Friday, May 30, 2008

Local grains

At Tuesday's Farmers' Market (which I rarely attend, because it is not near my apartment) a few weeks ago, I was pleased to discover two local suppliers of grains.

Massa Organics grows and sells rice, and only rice. (And they do not mill white rice, only brown.) They are located near Chico, about three hours drive from Berkeley. They seem to be doing everything right: recycled water, organic, and they built their own house out of rice hay bales. Check out their blog for info about the farm, videos, and rice-based recipes. Massa Organics sells their rice for $2/lb in 2-lb bags, and $1.5/lb in 20-lb bags. Their rice is very tasty.

California is the largest rice-exporter in the world — we export 15% of the crop. (China is the largest rice producer, no surprise, but is a net importer.) So chances are that your generic supermarket rice is from California. But to get there, it got blended with other farms and shipped around the world first.

Rice milling begins by removing the inedible hull from the paddy rice, leaving brown rice. From there, the germ can be removed, leaving white rice. For information on California rice production, this article from UC Davis in 1997 is replete with information.

California rice is milled and marketed through grower cooperatives and independent millers. Paddy rice is transported to the mill and hulled to produce brown rice. Mills remove the bran to produce white rice. Price to the grower is principally based on the milling yield from 100 pounds of paddy rice, which includes head rice (the percentage of unbroken whole kernels) and the sum of head rice and broken rice (total rice); mill by-products add to the overall market value of rice (fig. 30).  [quoted from UC Davis' Rice Project, 1997]

As always, brown rice should be combined with 1.5 parts salted water per part dry rice. Bring to boil, reduce to simmer, and cook covered with well-fitted lid between 20 and 30 minutes, until the water is essentially gone.

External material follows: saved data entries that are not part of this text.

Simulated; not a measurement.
{"formula": "(H3O)FeMo2O8·2H2O", "space_group": "P1", "property": "magnetic ground state among collinear orders", "method": {"name": "r²SCAN+U+rVV10 (U = 2.5 eV on Fe and 2.7 eV on Mo)", "program": "dft", "known_error": "On oxides and halides with a U in our tests, it told rightly whether a magnet has a net moment or is an antiferromagnet in 158 of 184, missed measured ordered moments by 0.3 μB on average, and gave an order to 10 of 11 that really have none. Its competing phases and elements may have used any of our builds. Put on one zero, their energies agreed within 0.13 meV per atom in nine of ten, but about one magnetic run in fifty ended in another state."}, "notes": ["The moments are spins alone, and a site's is that within a sphere whose radius is about 0.4 of its atom's shortest bond.", "A label such as O2 counts that element's sites, in the structure's order.", "In our tests on oxides, the gap in r²SCAN with a U missed measured ones by 0.5 eV on average, and was about as often too wide as too narrow."], "caution": "Some of these results are doubtful; see the notes after them.", "values": {"magnetic_order": "antiferromagnetic", "kind_of_order_is_decided_in_this_method": true, "net_moment_μB_per_formula_unit": 0.0, "site_moments_μB": {"Fe": [4.02, -4.02], "O2": [0.08, -0.08], "O4": [0.06, -0.06], "O8": [0.07, -0.07], "O10": [0.07, -0.07], "O11": [0.04, -0.04]}, "list_of_orders": [{"order": "the ground state's order (spins opposed in all of the Fe–Fe pairs at 5.69 Å, all at 5.87 Å and all at 7.79 Å)", "energy_meV_per_magnetic_atom": -2.2}, {"order": "spins opposed in all of the Fe–Fe pairs at 5.69 Å, all at 5.87 Å and none at 7.79 Å", "energy_meV_per_magnetic_atom": -2.2}, {"order": "spins opposed in all of the Fe–Fe pairs at 5.69 Å, none at 5.87 Å and none at 7.79 Å", "energy_meV_per_magnetic_atom": -1.9}, {"order": "spins opposed in all of the Fe–Fe pairs at 5.69 Å, none at 5.87 Å and all at 7.79 Å", "energy_meV_per_magnetic_atom": -1.9}, {"order": "parallel spins", "energy_meV_per_magnetic_atom": 0}]}, "structure": {"cell": {"a": 5.695, "b": 5.866, "c": 7.895, "alpha": 96.28, "beta": 110.99, "gamma": 113.07}, "sites": [["Fe", "1a", 0.0159, 0.0141, -0.0005], ["Mo", "1a", 0.346, 0.9661, 0.7132], ["Mo", "1a", 0.704, 0.1073, 0.2995], ["O", "1a", 0.1116, 0.3604, 0.9172], ["O", "1a", 0.0926, 0.85, 0.8089], ["O", "1a", 0.1766, 0.8555, 0.4667], ["O", "1a", 0.429, 0.1828, 0.1742], ["O", "1a", 0.5091, 0.2965, 0.7853], ["O", "1a", 0.5309, 0.5262, 0.5123], ["O", "1a", 0.5536, 0.7769, 0.2768], ["O", "1a", 0.6176, 0.8589, 0.8011], ["O", "1a", 0.8657, 0.2925, 0.539], ["O", "1a", 0.9395, 0.1792, 0.1899], ["O", "1a", 0.941, 0.7022, 0.1003], ["H", "1a", -0.0259, 0.5679, 0.0446], ["H", "1a", 0.0359, 0.746, 0.2411], ["H", "1a", 0.3165, 0.4618, 0.9678], ["H", "1a", 0.5412, 0.6238, 0.4119], ["H", "1a", 0.5763, 0.647, 0.6342], ["H", "1a", 0.6684, 0.4549, 0.5399], ["H", "1a", 1.0316, 0.3408, 0.7793]], "relaxed_in": "r²SCAN+U+rVV10 (U = 2.5 eV on Fe and 2.7 eV on Mo)", "starting_structure": "a calculated one from the Alexandria database"}, "ground_state": {"method": "r²SCAN+U+rVV10", "program": "dft", "energy_above_hull_meV_per_atom": 36}, "notes_on_the_results": {"notes": ["By their coarse meshes of k-points, the list's energies can be several meV off.", "Spins are opposed in all of the Fe–Fe pairs at 5.69 Å and in all at 5.87 Å. The spins form alternating (−1 1 1) layers, 4.3 Å apart.", "This is the lowest state found from 13 collinear starts. The list's distances and energies, per Fe, are from rougher runs with fewer k-points, on the structure relaxed from parallel spins. With the full k-points, and relaxed only where that promised a gain, this state lies 2.2 meV per Fe below parallel spins. Relaxing this order promised next to no gain, so its structure is the one to which the parallel start relaxed. The list leaves out further states, from −0.5 up."]}}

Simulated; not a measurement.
{"formula": "MnSiS4", "space_group": "C2/m", "property": "Bader charges", "method": {"name": "r²SCAN+rVV10, with Bader's analysis of the density", "program": "our DFT code", "known_error": "In our tests on over 100 crystals, our DFT code's and VASP's mean charges of an element differed by 0.01 e in the median, and by about 0.3 e at most, in perchlorates, where our DFT code's match a calculation with all the electrons."}, "notes": ["Sites are numbered by element in the order of the structure's list, and are given only where an element's atoms differ by 0.05 e or more.", "A Bader charge is not an oxidation state: in a salt it's usually smaller, and in an alloy it also counts how the atoms share the space.", "Our own script averages the atoms' charges, and gives any maximum of the density on a bond between two like atoms of a non-metal or metalloid to those atoms.", "The remaining notes are on the crystal's structure and ground state.", "Without a U, the gap in r²SCAN+rVV10 of a compound with moments on an open d shell can be several times too narrow.", "r²SCAN+rVV10 can choose the wrong magnetic order, or give one to a crystal that really has none."], "structure": {"cell": {"a": 12.881, "b": 3.308, "c": 5.762, "beta": 116.46}, "sites": [["Mn", "2a", 0, 0, 0], ["Si", "2d", 0, 0.5, 0.5], ["S", "4i", 0.1133, 0, 0.4501], ["S", "4i", 0.3867, 0, 0.0608]], "relaxed_in": "r²SCAN+rVV10", "starting_structure": "a calculated one from the Alexandria database"}, "values": {"mean_charges_e": {"Mn": 1.34, "Si": 2.54, "S": -0.97}, "charges_of_unlike_sites_e": {"S1": -1.07, "S2": -0.87}, "mean_basin_volumes_Å3": {"Mn": 8.9, "Si": 5.3, "S": 23.9}}, "ground_state": {"method": "r²SCAN+rVV10", "program": "our DFT code", "energy_above_hull_meV_per_atom": 40, "magnetic_order": "antiferromagnetic"}, "run_times": {"this_property": ["Our DFT code, r²SCAN+rVV10 single point with Bader charges (12 atoms, 216 k-points, spin-polarised): 32 s on 16 vCPUs (AMD EPYC)."]}}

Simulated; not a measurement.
{"formula": "Cu2GeSe3", "space_group": "Cmc2_1", "property": "effective masses", "method": {"name": "r²SCAN without spin–orbit coupling or phonons, as the bare bands' conductivity masses, averaged over each edge's carriers at 300 K", "program": "The DFT code and BoltzTraP2 26.3.1"}, "notes": ["A carrier's mass is the harmonic mean over directions.", "The distance to the next band is the least at one k-point, among the states within 0.1 eV of the edge.", "A density-of-states mass gives the effective density of states at 300 K, and can lie under the conductivity mass where a band isn't parabolic.", "The remaining notes are on the crystal's structure and ground state.", "r²SCAN puts Cu's and Ag's filled d levels too high, so such a compound's gap is typically 0.6 to 1.1 eV too narrow, and can close."], "caution": "Some of these results are doubtful; see the notes after them.", "values": {"electron_mass_mₑ": 0.071, "electron_masses_by_direction_mₑ": {"along c": 0.05, "along b": 0.09, "along a": 0.092}, "electron_density_of_states_mass_mₑ": 0.062, "effective_density_of_conduction_states_at_300_K_per_cm3": 3.9e+17, "conduction_bottom_at": "Γ", "distance_to_the_next_conduction_band_eV": 0.55, "hole_mass_mₑ": 1.2, "hole_masses_by_direction_mₑ": {"along c": 0.86, "along b": 0.99, "along a": 2.3}, "hole_density_of_states_mass_mₑ": 1.8, "effective_density_of_valence_states_at_300_K_per_cm3": 5.8e+19, "valence_top_at": "Γ", "distance_to_the_next_valence_band_eV": 0.01}, "measured": ["Measured on Cu2GeSe3 (Imm2): hole mass 0.4 m_e."], "structure": {"cell": {"a": 11.727, "b": 6.79, "c": 6.499}, "sites": [["Cu", "8b", 0.1657, 0.1648, 0], ["Ge", "4a", 0, 0.3266, 0.4778], ["Se", "4a", 0, 0.328, 0.8629], ["Se", "8b", 0.1687, 0.167, 0.3691]], "relaxed_in": "r²SCAN", "starting_structure": "a calculated one from the Open Quantum Materials Database"}, "ground_state": {"method": "r²SCAN", "program": "dft", "energy_above_hull_meV_per_atom": 23, "magnetic_order": "none"}, "notes_on_the_results": {"notes": ["The gap of these bands, 0.15 eV, is well under HSE06's with spin–orbit coupling, 0.70, so a light band's mass is probably too light.", "The remaining notes are on the crystal's structure and ground state.", "Another structure of this formula, a measured one (COD 2108771) in space group Cc, lies 11 meV per atom below the crystal."], "on_the_method": {"known_error": "These bands' gap is far from HSE06's, which our tests don't cover, and a light band's mass can then be off by a factor of two or more."}}, "run_times": {"this_property": ["r²SCAN single point with band energies, 2 runs (12 atoms, 96 k-points): 15 s (bands at 1 k-point) and 83 s (bands at 45 k-points) on 4 vCPUs (AMD EPYC).", "r²SCAN single point with band energies, 5 runs (12 atoms, 96 k-points): from 13 s (bands at 157 k-points) to 53 s (bands at 320 k-points) on 16 vCPUs, summing to 2.1 min.", "BoltzTraP2, band interpolation and Boltzmann transport (12 atoms, 6 bands, 629 irreducible k-points): 18 s on 4 vCPUs (AMD EPYC).", "Together these used 42 vCPU-minutes."]}}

Without uncovering, remove from heat, and steam at least 20 minutes (rice will be crunchy but yummy after only 40 minutes cooking). Rice will hold its heat for a long time. As it continues to steam (say another 20 minutes, bringin total cooking time to one hour), it will start tasting richer, as if it has been mixed with butter.

Full Belly Farm primarily grows standard horticultural crops (vegetables, herbs, and fruit), flowers, eggs, wool, and wheat. I have yet to try their wheat, since I still have pounds of red wheat berries from Berkeley Bowl. Full Belly is located near Guinda, about an hour from Berkeley, and sells their wheat for $1/lb in 2-, 5-, and 10-lb bags.

California produces a fair amount of wheat, but not nearly as much as the inland northwest and north. Producing 2% of the national wheat market, California ranks 19th among the fifty states in wheat production. More statistics are available here. For comparison, Montana produces 20% of the organic wheat crop.

Wheat berry takes forever to cook. It is yummy and crunchy after an hour, and will very slowly soften for hours after that. I like to combine one part wheat berry with two parts salted water, simmer covered until the water cooks off, and continue to steam after that. Better is to first sauté aromatics (onions and fennel) and then add the berries.

A year ago, I would have balked at the asking prices for these two farms. But the price of grains has doubled nationally and tripled worldwide in the last year, and $1/lb for wheat and $2/lb for rice are perfectly reasonable.